As RRD’s largest equity and debt holder, our interests are aligned and our primary goal is the maximization of stockholder value. Accordingly, we believe that the Board needs new directors with strong corporate governance and capital allocation expertise to improve the Company’s operating cost structure and explore better ways to allocate the Company’s capital, including possibly selling non-core assets and using the proceeds to reduce debt or undertake share repurchases. We believe a refreshed Board with the right expertise and alignment can lead to margin and free cash flow improvement, higher EBITDA and an improved share price.

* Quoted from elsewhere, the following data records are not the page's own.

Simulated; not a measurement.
{"formula": "YAgSn", "space_group": "P6_3mc", "property": "electric field gradients and quadrupole couplings", "method": {"name": "r²SCAN", "program": "dft", "known_error": "In our tests on 74 crystals, 83 quadrupole couplings of various elements lay typically 10% from the measured ones, and within 25% four times in five, though small ones can be far off."}, "notes": ["The gradients are for atoms at rest. Vzz is the tensor's principal value of largest size.", "Spin–orbit coupling is left out, which can move the gradients at and beside Sn. In our tests it moved some heavy elements' by next to nothing, and Bi's in Bi₂Se₃ by over half."], "caution": "Some of these results are doubtful; see the notes after them.", "values": {"sites": {"Y": {"Vzz_1e21_V_per_m2": -1.65, "asymmetry": 0.0}, "Ag": {"Vzz_1e21_V_per_m2": 1.81, "asymmetry": 0.0, "Vzz_axis": "along c (towards a neighbouring Sn)"}, "Sn": {"Vzz_1e21_V_per_m2": 6.01, "asymmetry": 0.0}}}, "structure": {"cell": {"a": 4.705, "c": 7.446}, "sites": [["Y", "2a", 0, 0, 0], ["Ag", "2b", "1/3", "2/3", 0.186], ["Sn", "2b", "1/3", "2/3", 0.7809]], "relaxed_in": "r²SCAN", "starting_structure": "a calculated one from the Materials Project"}, "ground_state": {"method": "r²SCAN", "program": "dft", "energy_above_hull_meV_per_atom": 0, "magnetic_order": "none"}, "notes_on_the_results": {"notes": ["By Löwdin's projections, Ag's d orbitals hold 9.75 electrons, and dxy + dx²−y² − (dxz + dyz)/2 − dz² is −0.04, with z along the axis of Vzz. These counts move charge from anions to cations, so they compare only between sites with like neighbours, and to about 0.03 electron. A positive imbalance makes Vzz more positive, but uneven p orbitals, which aren't counted, often outweigh it.", "At Y and Sn, a coarser mesh of k-points may change the gradient by up to a quarter, or by 0.04 × 10²¹ V/m² where it is small.", "The remaining notes are on the crystal's structure and ground state.", "Learned potentials relaxed some other structures of this formula and put them higher, and DFT didn't calculate them, so one may still be lower."]}, "run_times": {"this_property": ["r²SCAN single point with electric field gradients, 2 runs (6 atoms): 37 s (1,764 k-points) and 58 s (3,300 k-points) on 4 vCPUs (AMD EPYC).", "r²SCAN single point (6 atoms, 847 k-points): 13 s on 4 vCPUs (AMD EPYC).", "Together these used 7.2 vCPU-minutes."]}}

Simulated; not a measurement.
{"formula": "Co5Ni2", "space_group": "C2/m", "property": "magnetic moments under pressure", "method": {"name": "r²SCAN, from cells of slightly less and more volume with the shape and atoms relaxed, at 0 K", "program": "dft", "known_error": "In our tests of r²SCAN on three strongly magnetic metals, the net moment's fall with pressure was within 12% of the measured one in two of them, but three times too small in YFe₂, and in 29 crystals whose d ln m/d ln V was 1 or more, another meta-GGA found no magnetic order in half, and typically differed by a factor of two in the rest."}, "notes": ["The remaining notes are on the crystal's structure and ground state.", "r²SCAN puts the magnetic metals Cr, Fe and Co too low in energy beside many of their compounds, so one that has been made can seem unstable, most of all where that element is among its competing phases.", "r²SCAN can give a metal moments that are too large, or that the real one lacks, and can choose the wrong order."], "structure": {"cell": {"a": 7.764, "b": 3.535, "c": 5.5, "beta": 98.59}, "sites": [["Co", "2a", 0, 0, 0], ["Co", "4i", 0.1433, 0, 0.4281], ["Co", "4i", 0.2862, 0, 0.8569], ["Ni", "4i", 0.4287, 0, 0.2873]], "relaxed_in": "r²SCAN", "starting_structure": "a calculated one from the Alexandria database"}, "values": {"log_moment_slope_with_log_volume": 0.45, "hydrostatic_bulk_modulus_GPa": 222}, "ground_state": {"method": "r²SCAN", "program": "dft", "energy_above_hull_meV_per_atom": 24, "magnetic_order": "ferromagnetic"}, "notes_on_the_results": {"notes": ["With 2% less and more volume (steps of 0.02 in ln V), and the shape and atoms relaxed, in the same magnetic order, the pressure changes by +4.65 and −4.21 GPa, which is a bulk modulus of 222 GPa. Each 1% of volume changes a by 0.32%, b by 0.35% and c by 0.33%, and the angles too.", "The integral of the spin density's size, which is 1.75 μB per atom, changes by −0.89% when squeezed and by +0.90% when stretched, so d ln m/d ln V is 0.45. The net moment changes by −0.072 and +0.074 μB per formula unit."]}, "run_times": {"this_property": ["r²SCAN relaxation in a fixed cell, 9 runs (7 atoms, 1,350 k-points, spin-polarised): from 25 s (2 steps) to 43 s (4 steps) on 16 vCPUs (AMD EPYC), summing to 5.2 min."]}}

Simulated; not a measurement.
{"formula": "Sc2Te3", "space_group": "R-3m", "property": "band gap", "method": {"name": "HSE06, without phonons or spin–orbit coupling, but for the values that name the coupling", "program": "dft", "known_error": "In our tests on 150 semiconductors to which it gave 1 to 4 eV, HSE06 missed the measured gap by 0.3 eV on average, and was up to about 1 eV too narrow in ionic ones."}, "notes": ["The change that spin–orbit coupling makes to the gap is from HSE06 made self-consistent with it.", "In our tests on 16 gaps under 4 eV, HSE06 with the coupling was 0.2 eV narrower than measured on average, and it can be 1 eV narrower in an ionic crystal.", "Coordinates of k are in the reciprocal axes of the conventional cell."], "values": {"band_gap_eV": 1.1, "gap_type": "indirect", "valence_top_at": "Γ", "conduction_bottom_at": "zone-boundary point k = (0.5, 0, 0.5)", "least_direct_gap_eV": 1.91, "least_direct_gap_at": "Γ", "band_gap_with_spin_orbit_eV": 0.77, "least_direct_gap_with_spin_orbit_eV": 1.57}, "structure": {"cell": {"a": 4.123, "c": 30.527}, "sites": [["Sc", "6c", 0, 0, 0.3956], ["Te", "3a", 0, 0, 0], ["Te", "6c", 0, 0, 0.2209]], "relaxed_in": "r²SCAN+rVV10", "starting_structure": "a calculated one from the Alexandria database"}, "ground_state": {"method": "r²SCAN+rVV10", "program": "dft", "energy_above_hull_meV_per_atom": 58, "band_gap_eV": 0.72, "band_gap_with_spin_orbit_eV": 0.43, "magnetic_order": "none"}, "notes_on_the_results": {"notes": ["The remaining notes are on the crystal's structure and ground state.", "The crystal lies 58 meV per atom above another structure of this formula, a measured one (COD 9008008) in space group Fddd."]}, "run_times": {"this_property": ["HSE06 single point with band energies (5 atoms, 98 k-points, bands at 2 k-points): 18 s on 16 vCPUs (AMD EPYC).", "HSE06 single point (5 atoms, 32 k-points): 6 s on 16 vCPUs (AMD EPYC).", "HSE06+SOC single point (5 atoms, 32 k-points): 23 s on 16 vCPUs (AMD EPYC).", "Together these used 13 vCPU-minutes."]}}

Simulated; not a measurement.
{"formula": "Ta4W3Mo4", "space_group": "C2/m", "property": "plasma frequency and Fermi velocity", "method": {"name": "r²SCAN", "program": "The DFT code and BoltzTraP2 26.3.1", "known_error": "In our tests on 28 metals, its plasma frequencies missed the measured ones by 13% in the median and were mostly too high, most of all in the magnets Fe and FeSn, at 1.7 and 2.6 times the measured."}, "notes": ["BoltzTraP2 interpolated the bands from 6516 irreducible k-points. The sums over the Fermi surface are at 300 K, without spin–orbit coupling. The plasma frequency is Drude's, unscreened. All electrons are taken to have one mean free path λ, which isn't calculated. Correlations that make electrons heavier are left out."], "values": {"plasma_frequency_eV": 6.03, "rms_fermi_velocity_1e5_m_per_s": 7.37, "resistivity_times_mean_free_path_1e-16_ohm_m2": 10.7, "lowest_plasma_frequency_eV": 5.26, "highest_plasma_frequency_eV": 6.84, "resistivity_times_mean_free_path_along_best_axis_1e-16_ohm_m2": 8.35, "resistivity_times_mean_free_path_along_worst_axis_1e-16_ohm_m2": 13.9}, "structure": {"cell": {"a": 28.688, "b": 4.509, "c": 2.802, "beta": 93.48}, "sites": [["Ta", "4i", 0.0899, 0, 0.7177], ["Ta", "4i", 0.2733, 0, 0.1996], ["W", "2a", 0, 0, 0], ["W", "4i", 0.3647, 0, 0.898], ["Mo", "4i", 0.1806, 0, 0.4462], ["Mo", "4i", 0.455, 0, 0.6424]], "relaxed_in": "r²SCAN", "starting_structure": "a calculated one from the Alexandria database"}, "ground_state": {"method": "r²SCAN", "program": "dft", "energy_above_hull_meV_per_atom": 76, "magnetic_order": "none"}, "notes_on_the_results": {"notes": ["The plasma frequency is 6.84 eV normal to the ab plane, 5.88 along b and 5.26 along a, with a root mean square of 6.03. On their own k-mesh, these sums have 0.42 states per eV and atom at the Fermi level.", "The resistivity times λ is 8.35 × 10⁻¹⁶ Ω m² normal to the ab plane, 11.2 along b and 13.9 along a, with a harmonic mean of 10.7."]}, "run_times": {"this_property": ["r²SCAN single point with band energies, 16 runs (11 atoms, 240 k-points): from 8 s (bands at 127 k-points) to 38 s (bands at 1,086 k-points) on 16 vCPUs (AMD EPYC), summing to 7.1 min.", "BoltzTraP2, band interpolation and Boltzmann transport, 4 runs (11 atoms): from 7 s (8 bands, 127 irreducible k-points) to 31 s (9 bands, 2,435 irreducible k-points) on 4 vCPUs (Intel Xeon), summing to 59 s.", "BoltzTraP2, band interpolation and Boltzmann transport (11 atoms, 9 bands, 6,516 irreducible k-points): 1.8 min on 32 vCPUs (AMD EPYC).", "Together these used 2.9 vCPU-hours."]}}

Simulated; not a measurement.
{"formula": "BaTiS3", "space_group": "P6_3/mmc", "property": "phonon-limited electrical resistivity", "method": {"name": "An attempt at harmonic phonons and their coupling to the electrons by linear response in r²SCAN, without spin–orbit coupling", "program": "dft", "known_error": "In our tests, several metals that have been made had an imaginary phonon in PBEsol, and of the 48 that didn't, three had one in r²SCAN."}, "notes": ["The remaining notes are on the crystal's structure and ground state.", "A real form can lie above another if it is made at high pressure or temperature. DFT can also misrank two forms, as r²SCAN puts rutile above anatase, and hcp Co above bcc."], "caution": "The crystal's structure or ground state is in some doubt; see the notes after the results.", "structure": {"cell": {"a": 6.779, "c": 5.843}, "sites": [["Ba", "2c", "1/3", "2/3", 0.25], ["Ti", "2a", 0, 0, 0], ["S", "6h", 0.8351, 0.6702, 0.25]], "relaxed_in": "r²SCAN", "starting_structure": "a calculated one from the Materials Project"}, "values": {"resistivity_300K_microohm_cm": null}, "ground_state": {"method": "r²SCAN", "program": "dft", "energy_above_hull_meV_per_atom": 13, "magnetic_order": "none"}, "notes_on_the_results": {"notes": ["No value is given. In r²SCAN it has an imaginary harmonic phonon, of 20.8i meV at Γ. The crystal may distort, or be held by its atoms' own motion, or the functional may be wrong. In that phonon, Ti has 62% of the atoms' mean square displacement and S 38%. That displacement is 100% along c. Of the mean square motion between Ti and its nearest neighbours (S), 36% is along the bonds and the rest across them.", "The remaining notes are on the crystal's structure and ground state.", "The crystal lies 13 meV per atom above another structure of this formula, one from Alexandria in space group Cc.", "The ground state's bands, in r²SCAN, touch or overlap only slightly, and that functional can close a real gap."]}, "run_times": {"this_property": ["r²SCAN single point, 3 runs (10 atoms): from 11 s (4×4×4 k-mesh) to 25 s (576 k-points) on 4 vCPUs (Intel Xeon), summing to 51 s.", "r²SCAN relaxation (10 atoms, 5×5×5 k-mesh, 3 steps): 16 s on 4 vCPUs (Intel Xeon).", "r²SCAN DFPT electron–phonon coupling with its ground state, Boltzmann resistivity and Eliashberg equations, stopped early after an imaginary phonon (10 atoms, 6×6×6 k-mesh, 2×2×2 q-mesh): 3.0 min on 60 vCPUs (Intel Xeon).", "Together these used 3.1 vCPU-hours."]}}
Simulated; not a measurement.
{"formula": "Yb2Te4SO14", "space_group": "P-1", "property": "Bader charges", "method": {"name": "r²SCAN, with Bader's analysis of the density", "program": "our DFT code", "known_error": "In our tests on over 100 crystals, our DFT code's and VASP's mean charges of an element differed by 0.01 e in the median, and by about 0.3 e at most, in perchlorates, where our DFT code's match a calculation with all the electrons."}, "notes": ["Sites are numbered by element in the order of the structure's list, and are given only where an element's atoms differ by 0.05 e or more.", "A Bader charge is not an oxidation state: in a salt it's usually smaller, and in an alloy it also counts how the atoms share the space.", "Our own script averages the atoms' charges, and gives any maximum of the density on a bond between two like atoms of a non-metal or metalloid to those atoms.", "The values leave out spin–orbit coupling.", "The remaining notes are on the crystal's structure and ground state.", "r²SCAN binds trivalent Yb too weakly, by about 0.6 eV for each Yb atom beyond its usual error, and divalent YbCl₂ by 0.4, in our tests against measurement. It also puts Yb's filled 4f levels too high, which narrows the gap of a compound of divalent Yb or closes it.", "Beside the open 4f shell of trivalent Ce, Eu or Yb, the gap in r²SCAN usually opens at the 4f levels, and was 4 to 8 times too narrow in our tests on five oxides.", "r²SCAN can choose the wrong magnetic order, or give one to a crystal that really has none."], "caution": "The crystal's structure or ground state is in some doubt; see the notes after the results.", "values": {"mean_charges_e": {"Yb": 2.27, "Te": 2.43, "S": 4.08, "O": -1.31}, "charges_of_unlike_sites_e": {"Te1": 2.45, "Te2": 2.43, "Te3": 2.39, "Te4": 2.46, "O1": -1.43, "O2": -1.28, "O3": -1.44, "O4": -1.28, "O5": -1.43, "O6": -1.26, "O7": -1.3, "O8": -1.24, "O9": -1.43, "O10": -1.28, "O11": -1.23, "O12": -1.28, "O13": -1.24, "O14": -1.25}, "mean_basin_volumes_Å3": {"Yb": 12.1, "Te": 18.2, "S": 3.5, "O": 14.1}}, "structure": {"cell": {"a": 6.779, "b": 9.335, "c": 9.853, "alpha": 90.35, "beta": 72.73, "gamma": 89.09}, "sites": [["Yb", "2i", 0.1313, 0.1957, 0.4218], ["Yb", "2i", 0.2486, 0.9797, 0.7191], ["Te", "2i", 0.1247, 0.2516, 0.0428], ["Te", "2i", 0.2686, 0.8997, 0.2135], ["Te", "2i", 0.4263, 0.6374, 0.8561], ["Te", "2i", 0.4433, 0.6965, 0.4582], ["S", "2i", 0.0168, 0.4533, 0.7142], ["O", "2i", 0.0182, 0.3785, 0.5815], ["O", "2i", 0.024, 0.9244, 0.3675], ["O", "2i", 0.0869, 0.4038, 0.2815], ["O", "2i", 0.0854, 0.123, 0.1967], ["O", "2i", 0.0942, 0.6274, 0.1592], ["O", "2i", 0.1757, 0.1102, 0.9053], ["O", "2i", 0.2224, 0.8136, 0.5625], ["O", "2i", 0.2245, 0.783, 0.8784], ["O", "2i", 0.2336, 0.4763, 0.7137], ["O", "2i", 0.3517, 0.1658, 0.5649], ["O", "2i", 0.3981, 0.7355, 0.2767], ["O", "2i", 0.4103, 0.0294, 0.2949], ["O", "2i", 0.4251, 0.2523, 0.0437], ["O", "2i", 0.4351, 0.3174, 0.332]], "relaxed_in": "r²SCAN", "starting_structure": "a measured one from the Crystallography Open Database"}, "ground_state": {"method": "r²SCAN", "program": "our DFT code", "energy_above_hull_meV_per_atom": 0, "magnetic_order": "antiferromagnetic", "kind_of_order_is_decided_in_this_method": false}, "notes_on_the_results": {"notes": ["The remaining notes are on the crystal's structure and ground state.", "The magnetic order is undecided, since the lowest states are too close to rank with confidence.", "The ground state's band edges weren't searched for again with spin–orbit coupling, so its gap with that may be too wide."]}, "run_times": {"this_property": ["Our DFT code, r²SCAN single point with Bader charges, with its SCF unconverged (42 atoms, 72 k-points, spin-polarised): 23 min on 16 vCPUs (AMD EPYC).", "Our DFT code, r²SCAN single point with Bader charges (42 atoms, 72 k-points, spin-polarised): 28 min on 32 vCPUs (AMD EPYC).", "Together these used 21 vCPU-hours."]}}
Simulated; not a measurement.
{"formula": "Sr2Ni3RhSn4", "space_group": "P-4m2", "property": "Mössbauer parameters", "of": {"nucleus": "119Sn"}, "method": {"name": "r²SCAN", "program": "dft", "known_error": "In our tests its isomer shifts missed 27 measured ones by 0.12 mm/s on average, and its splittings were typically a quarter off, and too large for tin(II)."}, "notes": ["The parameters are for atoms at rest. Velocities are for the γ ray of 23.87 keV. The splitting has the sign of eQVzz, for the excited level's tabulated quadrupole moment Q of −132 mb (Stone, IAEA, INDC(NDS)-0833, 2021). A site's number counts its element's sites in the structure's order.", "The isomer shift is against CaSnO₃ or SnO₂, from the density at the nucleus by a straight line that is fitted to the measured shifts of 27 sites. How well it ranks similar crystals hasn't been tested.", "Spin–orbit coupling is left out, which can move the gradients at and beside Sn. In our tests it moved some heavy elements' by next to nothing, and Bi's in Bi₂Se₃ by over half."], "values": {"sites": {"Sn1": {"isomer_shift_mm_per_s": 1.79, "quadrupole_splitting_mm_per_s": 1.14, "Vzz_1e21_V_per_m2": -13.8, "asymmetry": 0, "Vzz_axis": "along c"}, "Sn2": {"isomer_shift_mm_per_s": 1.78, "quadrupole_splitting_mm_per_s": 1.1, "Vzz_1e21_V_per_m2": -13.3, "asymmetry": 0, "Vzz_axis": "along c"}, "Sn3": {"isomer_shift_mm_per_s": 1.77, "quadrupole_splitting_mm_per_s": -0.3, "Vzz_1e21_V_per_m2": 3.58, "asymmetry": 0.38, "Vzz_axis": "at right angles to c"}}, "mean_isomer_shift_mm_per_s": 1.78}, "structure": {"cell": {"a": 4.478, "c": 10.494}, "sites": [["Sr", "2g", 0, 0.5, 0.2461], ["Ni", "1a", 0, 0, 0], ["Ni", "2g", 0, 0.5, 0.6265], ["Rh", "1b", 0.5, 0.5, 0], ["Sn", "1c", 0.5, 0.5, 0.5], ["Sn", "1d", 0, 0, 0.5], ["Sn", "2g", 0, 0.5, 0.873]], "relaxed_in": "r²SCAN", "starting_structure": "a calculated one from the Alexandria database"}, "ground_state": {"method": "r²SCAN", "program": "dft", "energy_above_hull_meV_per_atom": 31, "magnetic_order": "none"}, "notes_on_the_results": {"notes": ["By Löwdin's projections, Sn1's valence shell holds 1.38 s and 2.87 p electrons, of which the p orbital along the axis of Vzz holds 1.10 electrons, and the two across it 0.88 each on average; Sn2's valence shell holds 1.38 s and 2.87 p electrons, of which the p orbital along the axis of Vzz holds 1.10 electrons, and the two across it 0.88 each on average; Sn3's valence shell holds 1.36 s and 2.92 p electrons, of which the p orbital along the axis of Vzz holds 0.99 electrons, and the two across it 0.96 each on average. These counts move charge from anions to cations, so they compare only between sites with like neighbours, and to about 0.03 electron. In our tests such counts followed large changes of a gradient, but not always those of about 10%. In a few test crystals an s electron was worth about +3.6 mm/s of shift, and a p electron −0.4."]}, "run_times": {"this_property": ["r²SCAN single point with electric field gradients (10 atoms, 1,960 k-points): 40 s on 16 vCPUs (AMD EPYC).", "r²SCAN single point with electric field gradients (10 atoms, 864 k-points): 82 s on 4 vCPUs (AMD EPYC).", "r²SCAN single point (10 atoms, 432 k-points): 80 s on 4 vCPUs (Intel Xeon).", "Together these used 21 vCPU-minutes."]}}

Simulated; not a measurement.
{"formula": "Zr5RhCu4", "space_group": "P4/mmm", "property": "a calculation that gave no result", "of": {"calculation": "magnetocrystalline anisotropy", "settings": {"functional": "r2SCAN", "self-consistent": false}}, "method": {"name": "magnetocrystalline anisotropy, for the crystal as relaxed in r²SCAN", "program": "dft"}, "notes": ["The remaining notes are on the crystal's structure and ground state.", "r²SCAN can give a metal moments that are too large, or that the real one lacks, and can choose the wrong order."], "caution": "The crystal's structure or ground state is in some doubt; see the notes after the results.", "structure": {"cell": {"a": 3.292, "c": 16.06}, "sites": [["Zr", "1a", 0, 0, 0], ["Zr", "2g", 0, 0, 0.2007], ["Zr", "2g", 0, 0, 0.3998], ["Rh", "1d", 0.5, 0.5, 0.5], ["Cu", "2h", 0.5, 0.5, 0.0991], ["Cu", "2h", 0.5, 0.5, 0.3015]], "relaxed_in": "r²SCAN", "starting_structure": "a calculated one from the Alexandria database"}, "ground_state": {"method": "r²SCAN", "program": "dft", "energy_above_hull_meV_per_atom": 59, "magnetic_order": "antiferromagnetic", "kind_of_order_is_decided_in_this_method": false}, "notes_on_the_results": {"notes": ["The anisotropy is not settled, since the spins' response to spin–orbit coupling could not be solved.", "The remaining notes are on the crystal's structure and ground state.", "The magnetic order is undecided, since the lowest states are too close to rank with confidence."]}, "run_times": {"this_calculation": ["r²SCAN single point with force-theorem magnetic anisotropy, stopped by an error (20 atoms, 162 k-points, spin-polarised): 65 s on 16 vCPUs (AMD EPYC)."]}}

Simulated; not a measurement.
{"formula": "NaMnBrF2", "space_group": "P2_1/m", "property": "band gap", "method": {"name": "HSE06, without phonons or spin–orbit coupling", "program": "dft"}, "notes": ["Whether the gap is direct is judged in the zone of the magnetic cell, which is twice as large as the crystal's primitive cell and folds its bands.", "Excitations within a partly filled d shell can absorb light far below this gap.", "The remaining notes are on the crystal's structure and ground state.", "r²SCAN+U can choose the wrong magnetic order, or give one to a crystal that really has none."], "structure": {"cell": {"a": 6.163, "b": 3.986, "c": 7.491, "beta": 103.89}, "sites": [["Na", "2e", 0.1801, 0.25, 0.4176], ["Mn", "2e", 0.1673, 0.25, 0.9036], ["Br", "2e", 0.5324, 0.25, 0.7868], ["F", "2e", 0.9772, 0.25, 0.1077], ["F", "2e", 0.9887, 0.25, 0.6385]], "relaxed_in": "r²SCAN+U (U = 1.7 eV on Mn)", "starting_structure": "a calculated one from the Alexandria database"}, "values": {"band_gap_eV": 4.89, "gap_type": "indirect", "least_direct_gap_eV": 4.97, "sizes_of_the_largest_moments_within_atomic_spheres_μB": {"Mn": 4.14}}, "ground_state": {"method": "r²SCAN+U", "program": "dft", "energy_above_hull_meV_per_atom": 55, "band_gap_eV": 4.14, "magnetic_order": "antiferromagnetic"}, "notes_on_the_results": {"on_the_method": {"known_error": "We have no test on such salts of divalent manganese, and in our tests on ten ionic halides without moments, to which it gave 4 to 6 eV, HSE06 was 1.1 to 2.6 eV narrower than the measured band gap."}}, "run_times": {"this_property": ["HSE06 single point with band energies (20 atoms, 20 k-points, bands at 7 k-points, spin-polarised): 47 s on 16 vCPUs (Intel Xeon)."]}}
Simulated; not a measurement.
{"formula": "Ti2S3", "space_group": "P2_1/m", "property": "band gap", "method": {"name": "HSE06, without phonons or spin–orbit coupling", "program": "dft", "known_error": "In our tests HSE06 closed several narrow gaps, of up to 0.3 eV, and an optical one of 0.75 eV. A zero can also be false where the real crystal has a lower symmetry."}, "notes": ["The calculation keeps the crystal's symmetry, so it could miss a gap that needs orbitals or charges to order, or atoms to pair.", "The remaining notes are on the crystal's structure and ground state.", "The crystal lies 23 meV per atom above another structure of this formula, one built by analogy with a form of Hf₂Se₃, in space group Cc."], "structure": {"cell": {"a": 6.134, "b": 3.445, "c": 8.722, "beta": 103.82}, "sites": [["Ti", "2e", 0.1355, 0.25, 0.1535], ["Ti", "2e", 0.2756, 0.25, 0.5016], ["S", "2e", 0.5199, 0.25, 0.3248], ["S", "2e", 0.7551, 0.25, 0.0019], ["S", "2e", 0.9683, 0.25, 0.6606]], "relaxed_in": "r²SCAN", "starting_structure": "a calculated one from the Alexandria database"}, "values": {"band_gap_eV": 0.0}, "ground_state": {"method": "r²SCAN", "program": "dft", "energy_above_hull_meV_per_atom": 23, "band_gap_eV": 0.0, "magnetic_order": "none"}, "notes_on_the_results": {"notes": ["The bands touch, cross or nearly do, so any gap is under 0.05 eV.", "The band edges aren't followed once the gap has closed, so how far the bands overlap or have crossed is unknown."]}, "run_times": {"this_property": ["HSE06 single point with band energies, 3 runs (10 atoms, 80 k-points): from 20 s (bands at 15 k-points) to 25 s (bands at 14 k-points) on 16 vCPUs (AMD EPYC), summing to 70 s.", "HSE06 single point (10 atoms, 80 k-points): 18 s on 16 vCPUs (AMD EPYC).", "Together these used 23 vCPU-minutes."]}}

We hope the Board will meaningfully engage with us to address the Company’s poor corporate governance, Board enhancements and maximizing value for all stakeholders.
Anthony R. Melchiorre
Use of Forward-Looking Statements
Certain statements contained in this press release may be deemed to be “forward-looking statements” within the meaning of Section 21E of the Securities Exchange Act of 1934 and the U.S. Private Securities Litigation Reform Act of 1995. All statements contained herein that are not clearly historical in nature or that necessarily depend on future events are forward-looking, and the words “anticipate,” “believe,” “expect,” “potential,” “opportunity,” “estimate,” “plan,” and similar expressions are generally intended to identify forward-looking statements. The projected results and statements contained herein that are not historical facts are based on current expectations, speak only as of the date of this press release and involve risks, uncertainties and other factors that may cause actual results, performance or achievements to be materially different from any future results, performance or achievements expressed or implied by such projected results and statements. Assumptions relating to the foregoing involve judgments with respect to, among other things, future economic, competitive and market conditions and future business decisions, all of which are difficult or impossible to predict accurately and many of which are beyond the control of Chatham. Although Chatham believes that the assumptions underlying the projected results or forward-looking statements are reasonable as of the date of this press release, any of the assumptions could be inaccurate and therefore, there can be no assurance that the projected results or forward-looking statements included herein will prove to be accurate. In light of the significant uncertainties inherent in the projected results and forward-looking statements included herein, the inclusion of such information should not be regarded as a representation as to future results or that the objectives and strategic initiatives expressed or implied by such projected results and forward-looking statements will be achieved. Chatham will not undertake and specifically declines any obligation to disclose the results of any revisions that may be made to any projected results or forward-looking statements herein to reflect events or circumstances after the date of such projected results or statements or to reflect the occurrence of anticipated or unanticipated events.
1 RRD shares closed at $23.81 on October 3, 2016, and closed at $4.81 on August 27, 2021, per Bloomberg historical price data.
2 RRD shares closed at $5.90 on July 27, 2021, and closed at $4.81 on August 27, 2021, per Bloomberg historical price data.